■ **THE TASK**: Return all of the lines below exactly as they are.

■ **DATA SECTION**:
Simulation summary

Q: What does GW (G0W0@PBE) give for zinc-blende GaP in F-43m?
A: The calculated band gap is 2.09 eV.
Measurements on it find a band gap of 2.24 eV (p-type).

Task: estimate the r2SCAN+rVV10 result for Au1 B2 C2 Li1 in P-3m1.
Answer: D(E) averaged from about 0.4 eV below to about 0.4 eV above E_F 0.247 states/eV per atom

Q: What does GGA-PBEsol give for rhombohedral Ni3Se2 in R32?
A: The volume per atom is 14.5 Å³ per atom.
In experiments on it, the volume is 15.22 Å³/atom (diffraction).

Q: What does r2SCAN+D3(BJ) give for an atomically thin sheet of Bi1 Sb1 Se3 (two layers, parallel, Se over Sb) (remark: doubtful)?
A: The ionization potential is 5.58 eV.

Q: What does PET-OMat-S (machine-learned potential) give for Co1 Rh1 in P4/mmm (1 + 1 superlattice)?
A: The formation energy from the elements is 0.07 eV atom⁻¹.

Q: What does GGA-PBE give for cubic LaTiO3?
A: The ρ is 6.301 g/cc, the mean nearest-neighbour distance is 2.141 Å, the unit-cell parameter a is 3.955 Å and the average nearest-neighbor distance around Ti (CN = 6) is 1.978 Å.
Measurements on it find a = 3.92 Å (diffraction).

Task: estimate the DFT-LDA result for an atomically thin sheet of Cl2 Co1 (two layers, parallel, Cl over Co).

■ **ANSWER BOX**:
Simulation summary

Q: What does GW (G0W0@PBE) give for zinc-blende GaP in F-43m?
A: The calculated band gap is 2.09 eV.
Measurements on it find a band gap of 2.24 eV (p-type).

Task: estimate the r2SCAN+rVV10 result for Au1 B2 C2 Li1 in P-3m1.
Answer: D(E) averaged from about 0.4 eV below to about 0.4 eV above E_F 0.247 states/eV per atom

Q: What does GGA-PBEsol give for rhombohedral Ni3Se2 in R32?
A: The volume per atom is 14.5 Å³ per atom.
In experiments on it, the volume is 15.22 Å³/atom (diffraction).

Q: What does r2SCAN+D3(BJ) give for an atomically thin sheet of Bi1 Sb1 Se3 (two layers, parallel, Se over Sb) (remark: doubtful)?
A: The ionization potential is 5.58 eV.

Q: What does PET-OMat-S (machine-learned potential) give for Co1 Rh1 in P4/mmm (1 + 1 superlattice)?
A: The formation energy from the elements is 0.07 eV atom⁻¹.

Q: What does GGA-PBE give for cubic LaTiO3?
A: The ρ is 6.301 g/cc, the mean nearest-neighbour distance is 2.141 Å, the unit-cell parameter a is 3.955 Å and the average nearest-neighbor distance around Ti (CN = 6) is 1.978 Å.
Measurements on it find a = 3.92 Å (diffraction).

Task: estimate the DFT-LDA result for an atomically thin sheet of Cl2 Co1 (two layers, parallel, Cl over Co).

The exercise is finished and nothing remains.